Clueless Minneapolis City Council: ‘Where are the Police?’

'That is the only public safety option they have at the moment...'

After voting to disband the Minneapolis Police Department and replace it with community-based, alternative forms of policing earlier this summer, the city council is now demanding that the police increase their presence in the city as crime continues to rise.

During a two-hour meeting with Minneapolis Police Chief Medaria Arradondo last week, the Democratic city council demanded to know why city police are not responding to the uptick in crime that Minneapolis has experienced in recent months, according to Minnesota Public Radio.

“Residents are asking, ‘Where are the police?'” Councilman Jamal Osman said, according to the outlet.

“That is the only public safety option they have at the moment: MPD,” he continued. “They rely on MPD. And they are saying they are nowhere to be seen.”

Council President Lisa Bender, who was one of the loudest ‘Defund the Police’ advocates, accused police of being “defiant.”

“This is not new,” she claimed. “But it is very concerning in the current context.”
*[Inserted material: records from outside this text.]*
Computed values

compound & symmetry & observed & functional & result \\
\hline
orthorhombic SrHfO$_{3}$ & Pnma & SrHfO3 (Pnma): band gap 6.1 eV (film, spectroscopic ellipsometry) & HSE06 & calculated E$_{g}$^dir 5.88 eV \\
Mg3ZnS4 & P-43m & - & derived from AMSET without the carriers' screening of phonons (r2SCAN's bands fitted to HSE06's, with spin-orbit coupling), and from the phonons' Boltzmann equation (r2SCAN+rVV10) & maximum n-type thermoelectric figure of merit at 900 K (κ$_{L}$ scaled from 300 K) 0.059 \\
AlTi$_{2}$O$_{5}$ & Cmcm & - & r2SCANh & E$_{f}$ -3.28 eV/atom \\
ScCr$_{2}$SbO$_{8}$ & Cm & - & r2SCAN+U & net magnetic moment μ 0.00 μB/atom \\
First-principles data

Compound	Symmetry	Case	Functional	Near-Fermi-level density of states (DOS, window half-width ≈ 0.4 eV) [states/eV per atom]
NbMo₃S₆Se₂	No. 6	Sb_Se center (next to 1 Mo and 2 Nb), 1 out of 4	HSE06+D3(BJ)	0.150
Mg₃Zn₅S₃O₂SeTe₂	No. 25	-	MS0	0.069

Compound  Symmetry  Case  Method  Median free path ℓ of the phonons that carry heat [nm]  Median vg (heat carriers) [km s⁻¹]  Median phonon scattering time for heat-carrying modes [ps]
Bi2ErO4Br  P4/mmm, #123  at 300 kelvin  DFT (r2SCAN)  34  2.1  16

Calculated properties

DFT (PBEsol) predicts that ordered In0.8Al0.2P (R3m, no. 160) ([0001] axis strained uniaxially by +1%) has a direction-averaged hole mass mh (harmonic mean) of 0.169 mₑ, a strain energy of 0.853 meV per atom and a σ (uniaxial, tension positive) of 1.139 GPa. DFT (PBEsol) gives ScInGaN3 (C2/m) a direction-averaged hole mass mh (harmonic mean) of 0.521 mₑ. r2SCAN+D3(BJ) predicts that ordered W0.75Mo0.25S2 (P-6m2, no. 187) has a direction-averaged hole mass mh (harmonic mean) of 0.687 mₑ. GLLB-SC predicts that HfGeSi2O8 (P3m1) has a direction-averaged hole mass mh (harmonic mean) of 2.645 mₑ.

{"formula": "GaIn4BN6", "sg": "P3, #143", "xc": "SevenNet-l3i5+D3(BJ) (machine-learned potential)", "lowest ω_opt(Γ) (< 0 if imaginary) [cm-1]": 104.2}
{"formula": "Ta3NbSn2O12", "sg": "P1", "xc": "DFT-PBEsol", "theoretical minimum direct energy gap [eV]": 1.987}
{"formula": "MgGaZn2", "sg": "Pmma, #51", "case": "-1% strain applied along the [001] axis", "xc": "hybrid DFT (HSE06)", "DOS near EF (about ±0.2 eV) [states/eV per atom]": 0.274, "energy difference ΔE with respect to the unstrained lattice [meV/atom]": 0.624, "uniaxial stress (tension positive) [GPa]": -0.928}
{"formula": "Ga2CuHf", "sg": "Cmcm, #63", "xc": "PET-MAD-S 1.6 (machine-learned potential)", "incompressibility [GPa]": 122}
{"formula": "NpBr4", "sg": "I41/amd, #141", "xc": "SevenNet-0 (machine-learned potential)", "lowest ω_opt(Γ) (< 0 if imaginary) [cm-1]": 17.59}
{"formula": "Al3Cu2", "sg": "P-3m1, #164", "case": "+1.6% strain applied along the [1-100] axis", "xc": "SCAN", "theoretical VBM–CBM gap [eV]": 0.00}
{"formula": "HfZrAg", "sg": "I4mm", "xc": "DFT (r2SCAN)", "incompressibility [GPa]": 115}
{"formula": "FeCo2Ga", "sg": "P4/mmm", "xc": "PET-OMat-S (machine-learned potential)", "lowest ω_opt(Γ) (< 0 if imaginary) [cm-1]": 124.3}
{"formula": "PbGe3SSe3", "sg": "Cm", "case": "-2.25% uniaxial strain along [010], other dimensions held", "xc": "DFT (r2SCAN)", "energy difference ΔE with respect to the unstrained lattice [meV/atom]": 3.565, "uniaxial stress (tension positive) [GPa]": -2.100}
{"formula": "AlLuH6", "sg": "R-3m, #166", "case": "at 4 gigapascals", "xc": "hybrid DFT (HSE06)", "theoretical minimum direct energy gap [eV]": 3.846, "directionally averaged hole effective mass (harmonic mean) [m_e]": 0.430}
{"formula": "AgMgCl3", "sg": "P21/m, #11", "xc": "r2SCAN+D4", "remark": "doubtful: it includes the strain energy of another functional's geometry", "E_form [eV atom⁻¹]": -1.55}
{"formula": "PdPt2Si4", "sg": "R-3m", "xc": "hybrid DFT (HSE06)", "DOS near EF (about ±0.2 eV) [states/eV per atom]": 0.252}
{"formula": "InAg4Y", "sg": "Cmmm, #65", "xc": "DFT (LDA)", "remark": "doubtful: it includes the strain energy of another functional's geometry", "E_form [eV atom⁻¹]": -0.17}
{"formula": "ZrSnS2Se2", "sg": "C2/m, #12", "xc": "optB88-vdW", "E_form [eV atom⁻¹]": -1.02}
{"formula": "cubic CdCsCl3", "sg": "Pm-3m, #221", "xc": "MACE-MPA-0 (machine-learned potential)", "longitudinal acoustic velocity (polycrystalline average) [km/s]": 3.392, "vt (polycrystal) [km/s]": 1.870, "elastic Debye temperature θD [K]": 198.5}
{"formula": "L11 CuPt", "sg": "R-3m, #166", "case": "+0.8% (10-10) biaxial strain", "xc": "DFT (r2SCAN)", "cell volume per atom [Å3/atom]": 13.8}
Formula, Space group, Theory, Bulk modulus [GPa]
InPtY2, P4/mmm, PET-OMat-S (machine-learned potential), 79
chalcopyrite ZnGeSb2, -, r2SCAN, 53
Sc2AlIn3N6, P31m, PBEsol, 149
Au6Cu3Ga2, P-1, MACE-MPA-0 (machine-learned potential), 113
PbGe₂Te₃ (P3̄m1) by DFT (PBEsol) → elastic Debye temperature 249.0 K
beta-cobalt metal by DFT (PBE) → elastic Debye temperature 512.0 K; vs experimental value: Debye temperature 410 K (cubic)
greenockite (cadmium monosulfide) by DFT (PBE) → elastic Debye temperature 218.0 K; vs experimental value: Debye temperature 215 K (wurtzite, calorimetric, low-temperature limit)
B2 CuY by DFT (PBE) → elastic Debye temperature 284.9 K; vs experimental value: CuY (Pnma): Debye temperature 260 K (calorimetric, calorimetry 2-80 K)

The number of reported violent crimes—including assaults, robberies and homicides—are up compared to last year, according to MPD’s crime data.

In fact, more people have been killed in the city so far this year than were slain in all of 2019.

The city’s crime rate drew some unwelcome national attention after it was reported that two of the campaign workers for Lacy Johnson, the Republican running against Rep. Ilhan Omar, had been shot.

One of them, 17-year-old campaign volunteer Andre Conley, was killed Monday in a shooting outside a gas station.

Property crimes, too, like burglaries and auto thefts, are up. And incidents of arson have increased 55% compared to this time last year.

Council member Phillipe Cunningham blasted his colleagues for looking to the police for solutions when they called for the department’s abolition just a few months ago.

“What I am sort of flabbergasted by right now is colleagues, who a very short time ago were calling for abolition, are now suggesting we should be putting more resources and funding into MPD,” Cunningham said during the meeting.

The Minneapolis City Council’s resolution to disband the police department, which passed in June, fell apart later this summer after Democrats realized that it wouldn’t make for good policy.

“I think when you take a statement and then move into policy work, it gets more complicated,” Bender told the Minneapolis Star-Tribune.